About this exercise: In the records below, find the line holding "ZrFe₆Ge₆ [P6/mmm] by" and the line holding "Ba₂TiSnO₆ [Fm-3m], at". Set down both, with every line between them, exactly.

---+---

Simulation summary

ScYGaN₃ [C2/c] by PBE → density 5.566 g/cm3, average nearest-neighbor distance 2.194 Å, length of lattice vector a 5.676 Å, b-axis length 9.684 Å, c-axis length 5.711 Å, lattice angle β of the conventional cell 111.0 deg
SrFe2P4O14 [P-1], +1.5% biaxial strain in the (001) plane by rSCAN (remark: not the ground state) → magnetization M 0.48 μ_B/atom
Al₂NP [P-4m2] by PBEsol → second-order elastic constant C33 161.0 GPa, second-order elastic constant C44 84.03 GPa
HfC [R3m], ε_biax = +2.4% in the (11-20) plane by PBEsol → length of lattice vector a 3.642 Å, c-axis length 92.88 Å, density 10.04 g/cm3, average nearest-neighbor distance 2.160 Å, d_min(C–first shell) 2.142 Å, distance from C to its farthest first-shell neighbor 2.206 Å [lab value: unstrained HfC (cubic, Fm-3m): density = 12.7 g/cm³]
InGaTe2, sheet by rev-vdW-DF2 → electron affinity 4.07 eV
Pb2ZrSnO6 [I4mm] by LDA → computed band-gap energy 2.14 eV
Ti2MoS4Se2, sheet, on the lattice of W2MoS4Se2 by PBEsol (remark: doubtful) → workfunction 5.99 eV
GaBSb2 [P3m1] by LDA → bulk elastic modulus 74 GPa
Ba₂Mg₃MnCd₄ [P4/nmm] by PBE → formation energy -0.11 eV/atom
Fe₃Co₈Pd [P2/m] by PET-OMat-S (machine-learned potential) → formation energy 0.02 eV/atom
Nb₂FeNiS₂ [Pm] by PBE (remark: doubtful) → length of lattice vector a 4.806 Å, b-axis length 3.572 Å, c-axis length 5.188 Å, density 6.800 g/cm3, average nearest-neighbor distance 2.326 Å, lattice angle β of the conventional cell 91.80 deg
ZrFe₆Ge₆ [P6/mmm] by LDA → magnetization M 0.78 μ_B/atom
TiTaRu₂ [P4/mmm], ε_biax = +1% in the (001) plane by r2SCAN → computed band-gap energy 0.00 eV
L12 Ni₃Pt by PBE → density 12.62 g/cm3, average nearest-neighbor distance 2.585 Å, length of lattice vector a 3.655 Å, average nearest-neighbor distance at the 12-coordinate Pt site 2.585 Å [lab value: a = 3.65 Å (L1_2)]
MnPt₃O₈ [C2/m], ε_biax = -1.5% in the (001) plane by PBE → length of lattice vector a 8.815 Å, b-axis length 6.134 Å, c-axis length 4.688 Å, density 10.06 g/cm3, average nearest-neighbor distance 1.954 Å, d_min(Pt–first shell) 2.003 Å
MgVHg₆ [P-6m2] by PET-OMat-S (machine-learned potential) (remark: doubtful: it relaxed to a cell whose proportions differ from the given one's by over 8%) → V/N 22.1 Å^3/atom
LuFeCrO4 [R3m] by PBE → magnetization M 1.07 μ_B/atom
Ge₃HfNb₂O₉ [P4mm] by rVV10 → formation energy -2.17 eV/atom
LaAgO₃ [Pm-3m] by MACE-MPA-0 (machine-learned potential) → formation energy -1.62 eV/atom
TaSTe [F-43m], at the lattice parameters of ReSTe by PBEsol → average nearest-neighbor distance 2.535 Å, average nearest-neighbor distance at the 3-coordinate Ta site 2.403 Å
ordered BaS₀.₅Te₀.₅ [R-3m], ε_biax = -1.5% in the (0001) plane by PBEsol → lowest ω_opt(Γ) (< 0 if imaginary) 73.25 1/cm
trigonal Te, ε_biax = +0.5% in the (10-10) plane by PBE+D3(BJ) → c-axis length 6.005 Å, density 6.587 g/cm3, average nearest-neighbor distance 2.917 Å, d_min(Te–first shell) 2.917 Å, distance from Te to its farthest first-shell neighbor 2.919 Å, strain component in the direction normal to (10-10) -0.587 % [lab value: unstrained Te (hexagonal, P3121): a = 4.45, c = 5.92 Å; unstrained Te (metallic, P3121): density = 6.25 g/cm³ (293 K)]
La₃Ag₃Si₂Ge [P-6], ε_biax = +1% in the (0001) plane by PBE → computed band-gap energy 0.00 eV
Pb₂MgS₂Se [P3m1] by PET-OMAD-S (machine-learned potential) (remark: without LO-TO splitting) → ω_max(Γ) 268 1/cm
PbFCl-type SrFCl by PBE → V/N 20.4 Å^3/atom [lab value: volume = 19.74 Å³/atom (diffraction)]
TaNbMo₂P₄ [Pmm2] by PET-OMat-S (machine-learned potential) → V/N 15.3 Å^3/atom
Ba₂TiSnO₆ [Fm-3m], at p = 8 GPa by PBEsol → V/N 12.7 Å^3/atom
La₂Ru₃Fe₃Si₄ [P2/m], -1.5% [010] uniaxial strain, lateral dimensions fixed by PBEsol → average nearest-neighbor distance 2.463 Å, d_min(La–first shell) 3.128 Å, distance from La to its farthest first-shell neighbor 3.572 Å
LaY₅Al₂O₁₂ [Cm], +2.25% shear deformation between [001] and [010] by r2SCAN → average nearest-neighbor distance 1.993 Å, d_min(Al–first shell) 1.760 Å, distance from Al to its farthest first-shell neighbor 1.781 Å
Zr2WVO8 [Cmmm], -1.5% biaxial strain in the (001) plane, other dimensions held by r2SCAN → average nearest-neighbor distance 1.961 Å, d_min(V–first shell) 1.992 Å, distance from V to its farthest first-shell neighbor 2.129 Å
β′-AuZn by PET-MAD-S 1.6 (machine-learned potential) (remark: without LO-TO splitting) → ω_max(Γ) 132 1/cm
CuGaS₂ [Fdd2] by PBEsol → V/N 18.3 Å^3/atom [lab value: CuGaS2 (I-42d): volume = 18.75 Å³/atom (diffraction)]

Computed values

At the r2SCAN+U+rVV10 shifted to the HSE06 gap level, trigonal KSrVCl₆ (P3̄1c, #163) shows an onset of direct absorption at 1 per μm of 3.18 eV, a calculated onset above band gap of 0.11 eV, an onset of direct absorption at 10 per μm of 4.58 eV, a direct absorption at 589 nm of 0.00 per μm and an efficiency of an ideal solar cell 0.5 μm thick by direct absorption of 0.8 %.
At the r2SCAN shifted to the HSE06 gap level, post-aragonite SrCO3 (Pmmn) shows an onset of direct absorption at 1 per μm of 7.18 eV, a calculated onset above band gap of 0.58 eV, an onset of direct absorption at 10 per μm of 7.75 eV, a direct absorption at 589 nm of 0.00 per μm and an efficiency of an ideal solar cell 0.5 μm thick by direct absorption of 0.0 %.
According to r2SCAN shifted to the HSE06 gap, monoclinic Sr₂Cd(BO₃)₂ (C2/m, #12) has an onset of direct absorption at 1 per μm of 5.82 eV, a calculated onset above band gap of 0.87 eV, an onset of direct absorption at 10 per μm of 6.88 eV, a direct absorption at 589 nm of 0.00 per μm and an efficiency of an ideal solar cell 0.5 μm thick by direct absorption of 0.0 %.
At the r2SCAN+rVV10 shifted to the HSE06 gap level, rhombohedral LuOCl (R3̄m, #166) shows an onset of direct absorption at 1 per μm of 6.47 eV, a calculated onset above band gap of 0.41 eV, an onset of direct absorption at 10 per μm of 6.89 eV, a direct absorption at 589 nm of 0.00 per μm and an efficiency of an ideal solar cell 0.5 μm thick by direct absorption of 0.0 %.
According to r2SCAN+rVV10 shifted to the HSE06 gap, rhombohedral AcHBrCl (R3m, #160) has an onset of direct absorption at 1 per μm of 5.76 eV, a calculated onset above band gap of 0.25 eV, an onset of direct absorption at 10 per μm of 5.91 eV, a direct absorption at 589 nm of 0.00 per μm and an efficiency of an ideal solar cell 0.5 μm thick by direct absorption of 0.0 %.
According to r2SCAN+rVV10 shifted to the HSE06 gap, rhombohedral Cs₂LiScBr₆ (R3̄m, #166) has an onset of direct absorption at 1 per μm of 4.61 eV, a calculated onset above band gap of 0.19 eV, an onset of direct absorption at 10 per μm of 4.75 eV, a direct absorption at 589 nm of 0.00 per μm and an efficiency of an ideal solar cell 0.5 μm thick by direct absorption of 0.0 %.
At the r2SCAN+rVV10 shifted to the HSE06 gap level, monoclinic C₁₃H₁₄BrNO (P2₁, #4) shows an onset of direct absorption at 1 per μm of 4.33 eV, a calculated onset above band gap of 0.00 eV, an onset of direct absorption at 10 per μm of 4.50 eV, a direct absorption at 589 nm of 0.00 per μm and an efficiency of an ideal solar cell 0.5 μm thick by direct absorption of 0.0 %.
According to r2SCAN+rVV10 shifted to the HSE06 gap, rhombohedral Na₃AuTe₂ (R3̄c, #167) has an onset of direct absorption at 1 per μm of 3.21 eV, a calculated onset above band gap of 0.44 eV, an onset of direct absorption at 10 per μm of 3.59 eV, a direct absorption at 589 nm of 0.00 per μm and an efficiency of an ideal solar cell 0.5 μm thick by direct absorption of 2.3 %.
At the r2SCAN shifted to the HSE06 gap level, orthorhombic CsTiON (Pca2₁, #29) shows an onset of direct absorption at 1 per μm of 4.04 eV, a calculated onset above band gap of 0.43 eV, an onset of direct absorption at 10 per μm of 4.39 eV, a direct absorption at 589 nm of 0.00 per μm and an efficiency of an ideal solar cell 0.5 μm thick by direct absorption of 0.1 %.
According to r2SCAN+U shifted to the HSE06 gap, rhombohedral Na₄GaCr₃O₈ (R3̄m, #166) has an onset of direct absorption at 1 per μm of 5.22 eV, a calculated onset above band gap of 0.28 eV, an onset of direct absorption at 10 per μm of 5.49 eV, a direct absorption at 589 nm of 0.00 per μm and an efficiency of an ideal solar cell 0.5 μm thick by direct absorption of 0.0 %.
At the r2SCAN shifted to the HSE06 gap level, rhombohedral CaSiF₆ (R3̄, #148) shows an onset of direct absorption at 1 per μm of 10.73 eV, a calculated onset above band gap of 0.57 eV, an onset of direct absorption at 10 per μm of 11.17 eV, a direct absorption at 589 nm of 0.00 per μm and an efficiency of an ideal solar cell 0.5 μm thick by direct absorption of 0.0 %.
According to r2SCAN+rVV10 shifted to the HSE06 gap, triclinic C₁₂H₁₂N₄O₃ (P1̄, #2) has an onset of direct absorption at 1 per μm of 3.00 eV, a calculated onset above band gap of 0.15 eV, an onset of direct absorption at 10 per μm of 3.28 eV, a direct absorption at 589 nm of 0.00 per μm and an efficiency of an ideal solar cell 0.5 μm thick by direct absorption of 4.4 %.
According to r2SCAN+rVV10 shifted to the HSE06 gap, LiI (P63/mmc) has an onset of direct absorption at 1 per μm of 5.41 eV, a calculated onset above band gap of 0.04 eV, an onset of direct absorption at 10 per μm of 5.79 eV, a direct absorption at 589 nm of 0.00 per μm and an efficiency of an ideal solar cell 0.5 μm thick by direct absorption of 0.0 %.
At the r2SCAN shifted to the HSE06 gap level, hexagonal Rb₂TiF₆ (P6₃mc, #186) shows an onset of direct absorption at 1 per μm of 7.27 eV, a calculated onset above band gap of 0.01 eV, an onset of direct absorption at 10 per μm of 7.58 eV, a direct absorption at 589 nm of 0.00 per μm and an efficiency of an ideal solar cell 0.5 μm thick by direct absorption of 0.0 %.
At the r2SCAN+rVV10 shifted to the HSE06 gap level, monoclinic K₂N₂Se (C2/c, #15) shows an onset of direct absorption at 1 per μm of 2.86 eV, a calculated onset above band gap of 0.09 eV, an onset of direct absorption at 10 per μm of 2.90 eV, a direct absorption at 589 nm of 0.00 per μm and an efficiency of an ideal solar cell 0.5 μm thick by direct absorption of 6.0 %.
According to r2SCAN+rVV10 shifted to the HSE06 gap, monoclinic In₂GaF₅ (C2/c, #15) has an onset of direct absorption at 1 per μm of 3.24 eV, a calculated onset above band gap of 0.33 eV, an onset of direct absorption at 10 per μm of 3.59 eV, a direct absorption at 589 nm of 0.00 per μm and an efficiency of an ideal solar cell 0.5 μm thick by direct absorption of 2.2 %.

First-principles data

MeOH adsorbed on fluorinated monoclinic ZrO2(-111), with 18.0 F per nm², molecular adsorbate, areal density 0.75 nm⁻²; r2SCAN+rVV10 (remark: the surface is metastable, as it has a lower form; a bond of the surface opens); substrate deformation energy E_def,sub: 0.57 eV; energy cost of distorting the adsorbate from its free geometry to its adsorbed geometry: 0.04 eV; adsorbate-surface interaction energy relative to the deformed fragments: -1.89 eV; nonlocal vdW term of the adsorption energy: -0.22 eV; zero-point vibrational energy difference upon adsorption: 0.09 eV; highest harmonic wavenumber of the adsorbate: 3424 cm-1
bare (111)-oriented iridium surface, C atom (in C14H17Ru; bonded to 3 H and C) of the adsorbed product of the step Ru(EtCp)2 → C14H17Ru* + H* (Ru(EtCp)2 dissociates at a C-H bond of an ethyl's CH3), coverage 0.98 × 10¹⁴ cm⁻²; r2SCAN ΔSCF on r2SCAN+rVV10 geometries (remark: not checked against measurements; the product may have lower forms); core-level C 1s binding-energy shift (relative to C bonded to 3 H and C in gaseous Ru(EtCp)2, after adding the adsorbate-free surface's work function): -0.24 eV; initial-state part of the C 1s shift (relative to C bonded to 3 H and C in gaseous Ru(EtCp)2, after adding the adsorbate-free surface's work function): 1.36 eV; final-state (screening) part of the C 1s shift (relative to C bonded to 3 H and C in gaseous Ru(EtCp)2, after adding the adsorbate-free surface's work function): -1.60 eV
added hydrogen atom in amorphous Ni50Zr50, in one cell, at the highest saddle of the easiest endless path, with nearby atoms Ni 1.57, Zr 2.03, Zr 2.10 Å away; r²SCAN (remark: a learned potential made the glass); imaginary vibrational frequency of H in the fixed host (lowest of three modes): 629 cm⁻¹; H vibrational frequency (host atoms fixed, middle of three modes): 1139 cm-1; highest of the three H vibrational frequencies with host atoms fixed: 1594 cm-1
amorphous Al2O3 with 7.2 OH/nm², reaction [C5H7O2]* + Mo(NMe2)4 → NMe2* + [C5H7O2]Mo(NMe2)3* (Mo(NMe2)4 = tetrakis(dimethylamido)molybdenum) at a full inhibitor layer of acetylacetone (enol) (bound by Hacac + OH* → C5H7O2* + H2O; 3.6 per nm²), 1.11 nm² of surface per supercell; r2SCAN+rVV10 (remark: not checked against measurements; a higher saddle may lie on the way; from a constrained structure, not a true saddle; one patch of a glass that a learned potential made; the slab has a lower form); ETS relative to the separated reactants: 1.55 eV; energy barrier with respect to the adsorbed state: 2.18 eV
polar orthorhombic (Pca21) Hf0.5Zr0.5O2 with Co on 6.25% of the cation sites and compensating vacancies on 3.12% of the O sites, 0 GPa, Hf15Zr15Co2O62 quasirandom supercell, single configuration; r²SCAN (remark: not checked against measurements); mean electronic dielectric constant: 4.84
the reaction CH2NH2* → CH2* + NH2* on Rh(111); RPBE//rev-vdW-DF2; intrinsic activation energy of the surface step, from the adsorbed reactant: 1.61 eV
Ta [#229], 1/2⟨111⟩ dislocation of edge character, slip vector 1/2⟨111⟩ on (110), line sense along ⟨112⟩, dipole configuration with 25 Å between the two cores; PBEsol (remark: not checked against measurements); dislocation core energy per unit length (core radius rc = b): 0.335 eV/Å; E_core + Eel per unit length of dislocation: 1.122 eV/Å; prelogarithmic factor Kb²/4π: 0.420 eV/Å; excess volume per unit length, ΔV/L: 1.3 Å³/Å
amorphous HfO2 (6.7 F nm⁻²), reaction Hf* + 4 F* + 4 Zn(C2H5)2(g) → Hf vacancy + Hf(C2H5)4(g) + 4 ZnF(C2H5)(g) at a top Hf atom (originally bonded to 5 F and 1 O), periodic surface cell, 1.19 nm² in area; RPBE//r2SCAN+rVV10 (remark: r2SCAN+rVV10 missed its lab check on which materials etch; one patch of a glass that a learned potential made; the surface is metastable, as it has a lower form); ΔE_overall per atom removed: 6.53 eV
non-crystalline InGaZnO4, O atom (bonded to 1 In, 1 Ga and 1 Zn; to 1 In, 1 Ga and 2 Zn without the defect; 2.69 Å from the defect) at an O vacancy holding one H (charge -1; as H on metal; the missing O was bonded to 1 In, 1 Ga and 1 Zn; nearest metals Zn at 2.0 Å, In at 2.1 Å, Ga at 2.2 Å, Ga at 2.6 Å and Ga at 2.9 Å); r²SCAN (remark: such values missed their lab check; a learned potential made the glass; it may ionize in a larger cell; metals trap two of the electrons, and in HSE06 such forms are almost never as stable as charge +1; the sign means little, as η is near 1); ¹⁷O quadrupolar coupling constant C_Q: 3.32 MHz; EFG asymmetry parameter η: 0.91
amorphous MoO3, OH coverage 4.1 nm⁻² (native MoOx model), reaction MoCl5 → MoCl4* + Cl* at a full inhibitor layer of aniline (bound by aniline + OH* → C6H6N* + H2O; 2.7 per nm²), 10 Pa gas pressure, 1.46 nm² cell; transition-state theory on rev-vdW-DF2//r2SCAN+rVV10 (remark: not checked against measurements; a structure isn't fully relaxed; from a constrained structure, not a true saddle; one patch of a glass that a learned potential made; with estimated vibrations); log10[k(400 °C)/s⁻¹] for the adsorbed precursor state reacting: 10.3
ruthenium interstitial in amorphous TiO2, q = +4, mean over supercells; PBEsol on r2SCAN geometries (remark: not checked against measurements; a learned potential made the glass; a lower path may be missing); Em for migration 10 Å away from the lowest-energy site: 3.02 eV
dissociation of adsorbed CH3CH2CH into CH3CH2C* and H* on Si-terminated NiSi2(111); RPBE//rev-vdW-DF2 (remark: not checked against measurements); reaction energy at infinite separation of the adsorbed species: 0.55 eV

---+---

Solution for this problem:
ZrFe₆Ge₆ [P6/mmm] by LDA → magnetization M 0.78 μ_B/atom
TiTaRu₂ [P4/mmm], ε_biax = +1% in the (001) plane by r2SCAN → computed band-gap energy 0.00 eV
L12 Ni₃Pt by PBE → density 12.62 g/cm3, average nearest-neighbor distance 2.585 Å, length of lattice vector a 3.655 Å, average nearest-neighbor distance at the 12-coordinate Pt site 2.585 Å [lab value: a = 3.65 Å (L1_2)]
MnPt₃O₈ [C2/m], ε_biax = -1.5% in the (001) plane by PBE → length of lattice vector a 8.815 Å, b-axis length 6.134 Å, c-axis length 4.688 Å, density 10.06 g/cm3, average nearest-neighbor distance 1.954 Å, d_min(Pt–first shell) 2.003 Å
MgVHg₆ [P-6m2] by PET-OMat-S (machine-learned potential) (remark: doubtful: it relaxed to a cell whose proportions differ from the given one's by over 8%) → V/N 22.1 Å^3/atom
LuFeCrO4 [R3m] by PBE → magnetization M 1.07 μ_B/atom
Ge₃HfNb₂O₉ [P4mm] by rVV10 → formation energy -2.17 eV/atom
LaAgO₃ [Pm-3m] by MACE-MPA-0 (machine-learned potential) → formation energy -1.62 eV/atom
TaSTe [F-43m], at the lattice parameters of ReSTe by PBEsol → average nearest-neighbor distance 2.535 Å, average nearest-neighbor distance at the 3-coordinate Ta site 2.403 Å
ordered BaS₀.₅Te₀.₅ [R-3m], ε_biax = -1.5% in the (0001) plane by PBEsol → lowest ω_opt(Γ) (< 0 if imaginary) 73.25 1/cm
trigonal Te, ε_biax = +0.5% in the (10-10) plane by PBE+D3(BJ) → c-axis length 6.005 Å, density 6.587 g/cm3, average nearest-neighbor distance 2.917 Å, d_min(Te–first shell) 2.917 Å, distance from Te to its farthest first-shell neighbor 2.919 Å, strain component in the direction normal to (10-10) -0.587 % [lab value: unstrained Te (hexagonal, P3121): a = 4.45, c = 5.92 Å; unstrained Te (metallic, P3121): density = 6.25 g/cm³ (293 K)]
La₃Ag₃Si₂Ge [P-6], ε_biax = +1% in the (0001) plane by PBE → computed band-gap energy 0.00 eV
Pb₂MgS₂Se [P3m1] by PET-OMAD-S (machine-learned potential) (remark: without LO-TO splitting) → ω_max(Γ) 268 1/cm
PbFCl-type SrFCl by PBE → V/N 20.4 Å^3/atom [lab value: volume = 19.74 Å³/atom (diffraction)]
TaNbMo₂P₄ [Pmm2] by PET-OMat-S (machine-learned potential) → V/N 15.3 Å^3/atom
Ba₂TiSnO₆ [Fm-3m], at p = 8 GPa by PBEsol → V/N 12.7 Å^3/atom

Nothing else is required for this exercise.